As always, more thorough explanation of what these boards are and how they work can be found on Nathan's page, and they can be purchased on the sheet with all of the components above.
fundamentals of programming with arduino
We spent this class understanding the fundamentals of programming with Arduino. This programming language is used to control Arduino boards, or any boards compatible with that architecture. It's structured like C and Java, but it is still important to understand and learn how to code. A lot of the references we went over can be found on Nathan's GitHub page here. As with other programming languages, there are booleans, integers, chars, strings, longs, floats, doubles, etc. There are constants, variables, libraries, etc. All of this is found in the documentation.
basic structure of arduino code
An Arduino program (or "sketch") must contatin a setup() loop and a loop() loop. The setup() loop just defines anything necessary to execute when it comes to setting up, like declaring some variables, setting some states, etc. The loop() loop is what code must be executed in the program. It contains all code that needs to be executed, and it will just loop forever.
documenting code
As with anything else, since coding and programming will be an important part of assignments and projects (as well as any other future endeavors), it is important to understand how to document this type of code. In this documentation, I simply just include the code as a chunk in the HTML. The way I documented it can be found in my GitHub repository, in the head and the body of any section where I have any code. It is just important to include the proper JS CDN for the right Arduino highlighting, and then stating the code class as "language-arduino" when creating a code block.
Again, more thorough documentation of the foundations of Arduino, coding, and documenting all of this code can be found in the pages linked above, as well as the resources linked to those libraries. It was simply important to understand how Arduino works.
This was a fundamental and basic introduction to Arduino programming, and it was not too difficult for me to grasp the basic structure, as I was already more-or-less familiar with C and Java from my AP Computer Science class that I had taken. It was simply important that I understood how this worked for future projects, and boy was it important that I learned how to use and program in Arduino to do what I want.

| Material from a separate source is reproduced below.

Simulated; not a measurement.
{"step": "CH4* → CH3* + H*", "covered_by": "CH3*, 12 in the cell, or 8.2 a nm²", "face": "θ-CuAl₂(001)", "about": "Part of a network of reactions for the thermal atomic layer deposition of CuAl2 on itself. The slab was cut from the crystal at rev-vdW-DF2's lattice (a = 6.044, c = 4.870 Å), and is 7.1 Å thick, with its lowest 55% of atoms held and Al outermost. In rev-vdW-DF2 it had the lowest surface energy of 29 endings of 9 low-index faces that aren't polar, each in its smallest cell, at chemical potentials midway between those of the film's equilibria with its two neighbouring solids. In rev-vdW-DF2's tests of this slab with Cl, CO and an adatom, a finer k-mesh than the energies' moved an energy of adsorption by up to 0.07 eV (5.8%), a wider cell (where the site was the same) by 0.02 eV (1.8%), and more held layers by 0.10 eV (8.0%), where the percentages are of those energies' mean size. The film is taken to be this form of the crystal, though it may grow in another, or be amorphous.", "method": "Plane-wave PAW DFT in our DFT code. rev-vdW-DF2 made the structures and vibrations, from starts that learned potentials proposed, and r²SCAN+rVV10, optB88-vdW and RPBE are single points on those structures. optB88-vdW is close kin to rev-vdW-DF2, so their agreement shows little. RPBE has no dispersion, so it binds large fragments too weakly, to the slab and to each other. A star marks what is adsorbed. Energies are electronic, with no zero-point energy unless they say so. PET-MAD ran with D3 dispersion. The slab is Al64Cu24, with its lowest 48 atoms held, in a cell of 1.46 nm² by 25 Å, with a dipole correction. Its k-mesh is 3×3 for structures and 3×3 for energies, which are extrapolated from a Gaussian smearing of 0.2 eV. Each energy had a search for lower electronic states. rev-vdW-DF2's also tested for a magnet, and the other methods have spin only where it found one. In a bond or a structure the slab's atoms are marked (s) and the layer's (l), and z is from the slab's highest atom under the layer alone. Atoms count as bonded within 1.22 times the sum of their covalent radii plus 0.1 Å, and hollows of different stacking aren't told apart. The layer's copies are spectators, and whatever the equation names is added to them. Every structure has that same count, which stay whole on the slab but are arranged anew, and its energy is taken against the layer alone, as its own search arranged it, which needn't be the lowest way. What is added can squeeze the spectators into the rest of a small cell, which can cost more than on a wide face at this coverage. Only a metal atom that is added, bare or in a complex, may bond to spectators, and not if one of its ligands is their like. Any other bond to one counts as another species, and so as another step. Whether such a layer would form, or last at a process's temperature, isn't tested here. Each reactant and product is at its lowest found, in a cell of its own with the whole layer.", "the_layer_alone_in_rev-vdW-DF2": {"copies_by_their_bonds": {"C to 1 Al": 12}}, "search": "The learned potential PET-MAD began 18 scans and 40 guesses with the bonds half made, tried tops in 112 further arrangements of the spectators, and refined the lowest. DFT tried 3 of its lowest paths, and a lower one may exist. Moves between sites, of the spectators too, are taken to be faster than the step.", "known_errors": ["Against 15 barriers of small molecules on Ru, Rh, Ir and NiAl, derived from measurements (three are those of functionals that match molecular beams, one of them RPBE), the mean absolute error was 0.41 eV (46% of the mean size) in rev-vdW-DF2, 0.50 (55%) in r²SCAN+rVV10, 0.35 (39%) in optB88-vdW and 0.16 (18%) in RPBE. On average rev-vdW-DF2 put the 7 from the gas 0.56 eV (77%) too low, the 5 splittings on the surface 0.29 eV (31%) too low and the 3 recombinations 0.28 eV (22%) too high. In rev-vdW-DF2, 29 differences between them of over 0.2 eV (0.87 on average) were 58% off, and 86% had the right sign. So rev-vdW-DF2 missed our pass mark (0.2 eV and 25%, with differences under 50% off and 85% right in sign). RPBE met it. Trends between faces are barely tested. No measured case had a halogen, a precursor or a large ligand, or was on Mo or a silicide.", "That check is of clean faces. Among spectators only two values were checked, water's binding among O on Ru and CO's barrier to burning among O on Rh (with 0.44 of a layer, against the measured 0.5), and the mean absolute error was 0.18 eV (20% of the mean size) in rev-vdW-DF2, 0.33 (37%) in r²SCAN+rVV10, 0.18 (21%) in optB88-vdW and 0.27 (30%) in RPBE. These are too few for a pass.", "A lower arrangement may exist. For 28 of 280 early fragments on covered faces, a saddle's descent lay over 0.07 eV below the search's state: for two large precursors by about 1 eV, or a third of their binding, and otherwise by up to 0.4 eV.", "Of 161 random states and tops on covered faces, a search twice as long from another seed found one lower by over 0.1 eV for 29 (18%), by 1.12 eV at most, and only a higher one for 25. It found one for 1 of the 2 that had none.", "In 14 random cases with no spin in the narrower cells, VASP's r²SCAN+rVV10 gave the saddles' heights over their two ends within 0.008 eV of this program's on average (1.0% of their mean size), and 0.04 eV at worst."], "outcome": "The top is a saddle that was converged on DFT's forces, with a negative curvature along its mode. DFT relaxations from its two sides gave the structures before and after it.", "top_above_the_reactants_eV": {"covered": {"rev-vdW-DF2": 2.51, "r²SCAN+rVV10": 2.37, "optB88-vdW": 2.64, "RPBE": 3.29, "range": "0.92 eV, 34% of their mean size (0.27 eV without RPBE)"}, "clean": {"rev-vdW-DF2": 1.43, "r²SCAN+rVV10": 1.39, "optB88-vdW": 1.49, "RPBE": 1.61}}, "top_above_the_free_molecule_eV": {"covered": {"rev-vdW-DF2": 2.38, "r²SCAN+rVV10": 2.23, "optB88-vdW": 2.46, "RPBE": 3.34, "range": "1.11 eV, 43% of their mean size (0.23 eV without RPBE)", "signs": "agree"}, "clean": {"rev-vdW-DF2": 1.31, "r²SCAN+rVV10": 1.27, "optB88-vdW": 1.33, "RPBE": 1.65}}, "top_above_the_products_eV": {"covered": {"rev-vdW-DF2": 1.38, "r²SCAN+rVV10": 1.21, "optB88-vdW": 1.57, "RPBE": 1.37, "range": "0.36 eV, 26% of their mean size (0.36 eV without RPBE)"}, "clean": {"rev-vdW-DF2": 1.21, "r²SCAN+rVV10": 1.1, "optB88-vdW": 1.36, "RPBE": 1.26}}, "reaction_energy_eV": {"covered": {"rev-vdW-DF2": 1.13, "r²SCAN+rVV10": 1.16, "optB88-vdW": 1.07, "RPBE": 1.92, "range": "0.85 eV, 64% of their mean size (0.09 eV without RPBE)", "signs": "agree"}, "clean": {"rev-vdW-DF2": 0.22, "r²SCAN+rVV10": 0.29, "optB88-vdW": 0.13, "RPBE": 0.35}}, "rise_of_the_top_from_the_clean_face_eV": {"rev-vdW-DF2": 1.07, "r²SCAN+rVV10": 0.96, "optB88-vdW": 1.13, "RPBE": 1.69, "range": "0.73 eV, 60% of their mean size (0.17 eV without RPBE)", "signs": "agree"}, "rates": {"about": "By transition-state theory, at kT/h over the highest in free energy of the top and the two sides, with no tunnelling, diffusion or count of equivalent paths. Where two fragments meet, a constant is per site, and is to be multiplied by both coverages. The adsorbate's atoms vibrate harmonically on a rigid slab, with imaginary modes and those under 50 cm⁻¹ raised to that, which understates the entropy of what is loosely bound. They leave out the layer's own vibrations and the entropy of its arrangements.", "°C": [200, 300, 400], "forward": {"rev-vdW-DF2_zero_point_change_to_the_top_eV": -0.11, "rev-vdW-DF2_prefactor_over_the_top_at_300_°C_per_s": "3.7e+09", "log10_rate_constant_per_s": {"rev-vdW-DF2": [-16.0, -11.6, -8.5], "r²SCAN+rVV10": [-14.4, -10.3, -7.4], "optB88-vdW": [-17.3, -12.7, -9.4], "RPBE": [-24.3, -18.4, -14.3], "range": [9.9, 8.1, 6.9], "range_without_RPBE": [2.9, 2.4, 2.0]}}, "backward": {"rev-vdW-DF2_zero_point_change_to_the_top_eV": -0.04, "rev-vdW-DF2_prefactor_over_the_top_at_300_°C_per_s": "8.2e+12", "log10_rate_constant_per_s": {"rev-vdW-DF2": [-1.4, 1.1, 2.9], "r²SCAN+rVV10": [0.4, 2.7, 4.2], "optB88-vdW": [-3.4, -0.5, 1.5], "RPBE": [-1.3, 1.2, 3.0], "range": [3.8, 3.2, 2.7], "range_without_RPBE": [3.8, 3.2, 2.7]}}, "from_the_gas": {"about": "Of an ideal gas that is trapped at every collision, and then either leaves or takes this step, on 15 sites a nm². It assumes a free way to where the path begins, which may be a ready hole in the layer, so the real chance may be orders of magnitude lower.", "collisions_per_site_and_s_at_10_Pa": [20000.0, 18000.0, 17000.0], "log10_chance_per_collision_if_the_way_in_is_free": {"rev-vdW-DF2": [-27.5, -23.1, -20.0], "r²SCAN+rVV10": [-25.9, -21.8, -18.9], "optB88-vdW": [-28.3, -23.8, -20.6], "RPBE": [-37.6, -31.5, -27.1], "range": [11.7, 9.7, 8.2], "range_without_RPBE": [2.4, 2.0, 1.7]}}}, "in_rev-vdW-DF2": {"apart": {"CH4*": "it lies clear of the slab", "CH3*": "C to 1 Al", "H*": "H to 2 Al"}, "along_the_path": {"before": {"eV_against_the_top_on_the_structures_mesh": -2.52, "parting_C1–H2_Å": 1.1, "bonded": "it lies clear of the slab"}, "top": {"eV_against_the_top_on_the_structures_mesh": 0.0, "parting_C1–H2_Å": 1.61, "bonded": "C to 1 Al; H to 1 Al"}, "after": {"eV_against_the_top_on_the_structures_mesh": -0.95, "parting_C1–H2_Å": 2.81, "bonded": "C to 1 Al; H to 1 Al and 1 Cu"}}, "at_the_top": {"bonds_to_the_slab_Å": {"C1–Al(s)": [2.13], "H2–Al(s)": [1.78]}, "own_bonds_Å": {"C1–H3": 1.09, "C1–H4": 1.09, "C1–H5": 1.09}, "bader_charge_e": -0.59, "bader_charges_e": {"C1": -0.53, "H2": -0.19, "H3": 0.04, "H4": 0.05, "H5": 0.04}, "work_function_eV": {"the_layer_alone": 4.59, "with_it": 4.52}, "wavenumbers_cm-1": "1247i 246 274 314 373 462 730 779 1103 1328 1408 1456 3005 3098 3133", "to_the_nearest_spectators_Å": ["H3–H(l) 2.12", "H5–C(l) 2.27", "H3–C(l) 2.34"], "structure_Å": "C1 0.00 0.00 1.53; H2 0.96 -0.28 0.26; H3 -0.84 -0.60 1.89; H4 0.89 -0.34 2.06; H5 -0.15 1.06 1.75; Al(s) -0.61 0.02 -0.52; H(l) -2.34 0.88 2.10; C(l) 0.27 3.28 1.87; C(l) -2.59 -2.16 1.84"}}, "doubts": ["Some of these results are doubtful; see the notes after them."], "notes_on_the_results": {"doubts": ["CH3*, with the layer, moves an atom of the slab by about 0.97 Å, so it doesn't simply lie on the face as that was cut.", "CH3* has a rearranged layer or slab, and by themselves those relax to 0.28 eV above the reference layer in rev-vdW-DF2. That may be the cost of making room, or the search may have missed a lower surface, so its energy may be up to that much too high.", "The top, with the layer, moves an atom of the slab by about 0.95 Å, so it doesn't simply lie on the face as that was cut."]}, "run_times": ["a search for a fragment's layers with the learned potential PET-MAD (168 atoms): 4,429 s on 16 vCPUs (AMD EPYC).", "anneals by molecular dynamics, and relaxations with a learned potential, and not DFT (136 atoms): 114 s on one shared H100.", "relaxations with a learned potential, and not DFT (136 atoms): 2 s on one shared H100.", "rev-vdW-DF2 relaxation of a slab in our DFT code, 5 runs (136 atoms): 111 to 1,164 s each on 16 vCPUs (AMD EPYC, Intel Xeon).", "rev-vdW-DF2 single point on a slab in our DFT code, with a search for lower electronic states, 4 runs (136 to 141 atoms): 80 to 678 s each on 16 vCPUs (AMD EPYC, Intel Xeon).", "a search for a fragment's poses with the learned potential PET-MAD (93 atoms): 103 s on 16 vCPUs (AMD EPYC).", "a search for a step's saddles with the learned potential PET-MAD, 2 runs (93 to 141 atoms): 646 to 2,761 s each on 16 vCPUs (AMD EPYC).", "a search for a fragment's poses among spectators with the learned potential PET-MAD (141 atoms): 492 s on 16 vCPUs (AMD EPYC).", "rev-vdW-DF2 search for a saddle and its ends in our DFT code, with the learned potential PET-MAD choosing the steps (141 atoms): 3,017 s on 16 vCPUs (AMD EPYC).", "r²SCAN+rVV10 single point on a slab in our DFT code, with a search for lower electronic states, 2 runs (136 to 141 atoms): 161 to 230 s each on 16 vCPUs (AMD EPYC).", "optB88-vdW single point on a slab in our DFT code, with a search for lower electronic states, 2 runs (136 to 141 atoms): 59 to 111 s each on 16 vCPUs (AMD EPYC, Intel Xeon).", "RPBE single point on a slab in our DFT code, with a search for lower electronic states, 2 runs (136 to 141 atoms): 38 to 56 s each on 16 vCPUs (AMD EPYC).", "rev-vdW-DF2 force constants of an adsorbate by finite differences in our DFT code (141 atoms): 907 s on 16 vCPUs (AMD EPYC)."]}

breakout rooms: driving a motor
In this breakout room, we worked on understanding how to use Arduino to wire a circuit to our microcontroller (Metro in the initial case) to drive a motor. The full demonstration and explanation can be found on Nathan's GitHub page as always. This was a fun demonstration and exercise, as we were able to see how we could use the microcontroller to do what we want. While the code was easy, it was still fun to see how it works, and it was important to understand how it works.
assignment
This class's assignment involved creating a kinetic sculpture. I actually held off on this assignment accidentally for a while, and as soon as I came up with my final project idea (more info in the Final Project tab and class 10 page), I wanted to actually use that project to create my class 4 assignment, just for fun. I wanted to create a rather simple kinetic sculpture. I didn't really code anything, but it was fun to just have the motor move the sculpture and produce some mesmerizing results.
the plan
The plan was to have a few concentric pentagons all connected by a wire controlled by a motor. Because the pentagons are of different sizes, they will have different momenta, and will move differently, which should produce some mesmerizing results. There are plenty of awesome examples of kinetic sculptures that can be found on YouTube or online, but mine was the most basic.
the modified plan
After a little bit of experimentation with the bender and figuring out how the sculpture could be created, I eventually decided to scrap that idea and simply model/print a da Vinci Perpetual Motion machine with some marbles on the inside.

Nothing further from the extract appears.